High nitrogen content InGaAsN/GaAs single quantum well for 1.55 μm applications grown by molecular beam epitaxy

Abstract

The growth of high nitrogen content InGaAsN/GaAs single quantum well (SQW) for 1.55 μm applications on GaAs substrates using solid source molecular beam epitaxy and radio frequency plasma nitrogen source is reported. The nitrogen composition was determined using an X-ray diffractometer combined with dynamic simulation. The crystal and optical qualities of highly strained InGaAs/GaAs SQW grown at low temperature can be significantly improved by nitrogen incorporation due to reducing the lattice mismatch. Without the formation of additional nonradiative recombination in InGaAsN SQW with nitrogen composition up to 4.1% which corresponds to wavelength of 1.46 μm was achieved.

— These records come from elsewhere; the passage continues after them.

Calculated properties

- HfP2O6F2 (P-3m1): r2SCAN+rVV10 mean Hf on-site force constant 434 N/m, mean P on-site force constant 1091 N/m, mean O on-site force constant 388 N/m, mean F on-site force constant 250 N/m
- RhS2O6F2 (P-1): r2SCAN+rVV10 mean Rh on-site force constant 300 N/m, mean S on-site force constant 1245 N/m, mean O on-site force constant 396 N/m, mean F on-site force constant 222 N/m
- BaAs2O6 (C2/c, No. 15): DFT-r2SCAN mean Ba on-site force constant 91 N/m, mean As on-site force constant 668 N/m, mean O on-site force constant 268 N/m
- Pb3P4O13 (P-1): DFT-r2SCAN mean Pb on-site force constant 83 N/m, mean P on-site force constant 986 N/m, mean O on-site force constant 344 N/m
- CdInBr3 (Pnma, No. 62): r2SCAN+rVV10 mean Cd on-site force constant 73 N/m, mean In on-site force constant 17 N/m, mean Br on-site force constant 49 N/m
- NaNbO3 (Pna21, No. 33): DFT-r2SCAN mean Na on-site force constant 46 N/m, mean Nb on-site force constant 475 N/m, mean O on-site force constant 202 N/m
- CrPSeS3 (C2/m, No. 12): r2SCAN+rVV10 mean Cr on-site force constant 191 N/m, mean P on-site force constant 341 N/m, mean Se on-site force constant 137 N/m, mean S on-site force constant 166 N/m
- BaRuSbO6 (P312, No. 149): DFT-r2SCAN mean Ba on-site force constant 81 N/m, mean Ru on-site force constant 590 N/m, mean Sb on-site force constant 541 N/m, mean O on-site force constant 215 N/m
- EuVO4 (I41/amd, No. 141): DFT-r2SCAN mean Eu on-site force constant 191 N/m, mean V on-site force constant 794 N/m, mean O on-site force constant 231 N/m
- Sr7Mn4O15 (P21/c, No. 14): r2SCAN+U mean Sr on-site force constant 117 N/m, mean Mn on-site force constant 470 N/m, mean O on-site force constant 184 N/m
- O1-CoO2 (P-3m1): r2SCAN+U+rVV10 mean Co on-site force constant 532 N/m, mean O on-site force constant 262 N/m
- BaGa2Te4 (Cccm): r2SCAN+rVV10 mean Ba on-site force constant 54 N/m, mean Ga on-site force constant 123 N/m, mean Te on-site force constant 93 N/m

SOGGA11 run on Ti₂NbMo₅ in P4₂/mmc finished: mean density of states in a window of roughly ±0.4 eV centred on EF = 0.970 states/eV per atom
formula	symmetry	case	theory	remark	result	observed
CaCd₃S₄	Pm3̄m, cubic	(310) surface plane	r2SCAN	-	γ_surf 0.6 J/m²	-
Tl₂Mo₃O₁₂	R3̄, rhombohedral	-	r2SCAN+U	-	shear modulus 10 GPa; Young's modulus of elasticity 24 GPa	-
Pd₁₃Be₁₁Ga₂	Immm, orthorhombic	-	r2SCAN	-	magnetic moment 0.0 μ_B/atom	-
Mn₇Ge₄	Cm, monoclinic	-	r2SCAN	-	volume 15 Å^3/atom	-
Zr₄SnB₂N₂	P6₃mc, hexagonal	-	r2SCAN	-	density ρ 7.17 g/cc; E_hull (compound itself excluded from the hull) 23 meV per atom; atomisation energy per atom 6.65 eV atom⁻¹; total DOS at the Fermi energy 0.22 per eV per atom	-
V15N16	P-6m2	-	r2SCAN	-	bulk modulus K 350 GPa	-
CoNiAl₂	Fm3̄m, cubic	-	r2SCAN	-	magnetic moment 0.3 μ_B/atom	-
CaSi₂S₅	Cmce, orthorhombic	-	r2SCAN	-	formation energy per atom -1.2 eV atom⁻¹	-
MgRu₃Os₃Al₂Si₇	P1̄, triclinic	-	HSE06	-	calculated minimum vertical gap between the valence and conduction bands 0.68 eV; calculated band-gap energy (incl. SOC) 0.67 eV	-
UZr₂C₃	Immm, orthorhombic	(103) surface plane	r2SCAN	on (103), N next to U, H to C	r2SCAN dissociative adsorption energy of NH₃ (adjacent fragments) -0.79 eV	-
Ni₁₃Al₂Te₅	I4/m, tetragonal	-	r2SCAN	-	shear modulus 24 GPa; Young's modulus of elasticity 57 GPa	-
LiPa₃O₈	P6̄, hexagonal	-	r2SCAN	-	shear modulus 42 GPa; Young's modulus of elasticity 117 GPa	-
HgSc₂HfS₆	Imma, orthorhombic	-	r2SCAN	-	volume 23 Å^3/atom	-
titania (TiO₂)	C2/m, monoclinic	-	HSE06	-	calculated E_gap 3.4 eV	TiO2 (anatase, I41/amd): band gap = 3.25 eV
Sc₃Zr₄Ir₄Cu₃Sn₃Sb₄	C2, monoclinic	-	r2SCAN	-	density ρ 8.80 g/cc; E_hull (compound itself excluded from the hull) 45 meV per atom; atomisation energy per atom 5.37 eV atom⁻¹	-
Ba₃BiO₅	C2/m, monoclinic	-	G0W0 with spin-orbit coupling	-	calculated E_gap 1.0 eV	-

| Compound | System | Theory | Remark | Eb ((Ba_Hf-Sr_Hf)[0] from Ba_Hf[0] + Sr_Hf[0], positive if bound) [eV] |
|---|---|---|---|---|
| monoclinic hafnium dioxide | Sr_Hf-Ba_Hf pair | DFT (r2SCAN) | the host may rearrange around Ba_Hf–Sr_Hf(0); the host may rearrange around Ba_Hf(0); the host may rearrange around Sr_Hf(0) | 1.71 |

{"compound": "[BaCl(H₂O)₇]⁺ dissolved in water", "system": "triangular dodecahedron, spin multiplicity 1", "method": "B3LYP-D4/C-PCM with 12 explicit outer waters", "remark": "a structure keeps a stray imaginary mode", "mean Ba–Cl bond distance [Å]": 3.228, "mean Ba–O(H2O) bond length [Å]": 2.863, "number of hydrogen bonds accepted from the solute by outer-shell water molecules": 13, "number of solute–outer water hydrogen bonds with the solute as acceptor": 7}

The longest room-temperature PL peak wavelength obtained in this study is 1.59 μm by increasing the nitrogen composition up to 5.3%. And, the photoluminescence intensity of high nitrogen content InGaAsN SQW can be improved significantly by decreasing the growth temperature due to suppression of the phase separation of InGaAsN alloy. Our results show the potential for the fabrication of 1.55 μm InGaAsN QW lasers on GaAs substrates.